Sonjica, who is the president of the African Ministerial Conference on the Environment, urged rich countries not to attach conditions on assistance given to developing countries.

"African governments must commit certain amounts from their budget, but you cannot commit what you don't have. I get a sense that there is a push for us to over-commit," she said.

COSTS

The United Nations has estimated the costs of adapting to rising seas in Africa could amount to at least 5-to-10 percent of gross domestic product toward the end of this century.

It also projects an increase of 5-to-8 percent of arid and semi-arid lands in Africa by 2080.

Africa advocates expansion of categories so that countries can benefit from carbon credits, and other international incentives to include agriculture and forest management.

Yvo de Boer, head of the U.N. Climate Change Secretariat, said bigger countries such as China and Korea had won more funds than Africa from rich nations to help cut greenhouse gases.

Africa has received relatively little aid because the projects available in the continent were much smaller, he told a news conference.

"Because many economies in Africa are very small, not a lot can be done to reduce emissions gases, so reducing emissions in Africa is not as big an opportunity as it is in Asian countries," he said.

(Editing by Michael Roddy)

African ministers take stand on climate change
Yahoo News 29 May 09;

NAIROBI (AFP) – African environment ministers on Friday demanded clear commitment from industrialised countries to fund projects to counter the effects of global warming.

They lamented lack of commitment by developed states to fund projects that will help Africa, the world's lowest polluter, to cope with the effects of climate change.

"There is no commitment that has been made to fund adapation and there are still conditionalities... being pegged," South Africa's Environemnt Minister Buyelwa Sonjica said.

"If anything we would have wanted a stronger leadership from the developed world and I am not sure if it's there. I haven't seen it yet," said Sonjika who heads the African Ministerial Conference on the Environment.

The ministers who gathered in Nairobi also agreed on a common stand on climate change to be presented at the United Nations climate conference in Copenhagen in December.

The agreement calls for more finances and clean energy technology transfer as well as significant carbon emission cuts by developed countries.

The ministers want industrialised nations to cut emissions by 25 to 40 percent by 2020 below the 1990 levels.

They also urged the G8 countries to implement a recommendation to establish a regional centre for climate change in Africa.

"Africa's environment ministers have today signaled their resolve to be part of the solution to the climate change challenge by forging a unified position," said Achim Steiner, the UN Environment Programme chief.

"It is now time for other continents and countries, especially the developed economies, to now seriously shoulder theirs."

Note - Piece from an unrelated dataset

Ni8Co3Fe2Ga2Sc8 (#10) by ML-r²SCAN, quasi-harmonic to first order => r2SCAN-calculated average linear thermal expansivity at T = 300 K 11.4 ×10⁻⁶ K⁻¹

French Minister of Environment Jean-Louis Borloo, who attended, pledged Europe's total support for Africa, warning against using the global financial crisis to delay action.

"Europe will do it. We know our American friends started late... but we have to stick to our 25 to 40 percent reduction.

"The (global) crisis should not be used as pretext by industrialised countries to delay," he told AFP.

The African Union commisioner for agriculture Rhoda Tumussime said the contintent has "moral right to demand for compensation from those countries that contribute most of the problem to global warming.

"It is grossly unfair for Africa to suffer from a problem for which it has contributed very minimally," she said.

Kenya's Environment Minister John Michuki said: "African should not be the first to pay the price."

According to UNEP's statistics, between 75 million and 250 million people in Africa may face water shortages by 2020.

It also estimates that up to 50 billion dollars would be needed every year to cope with the effects of climate change in Africa.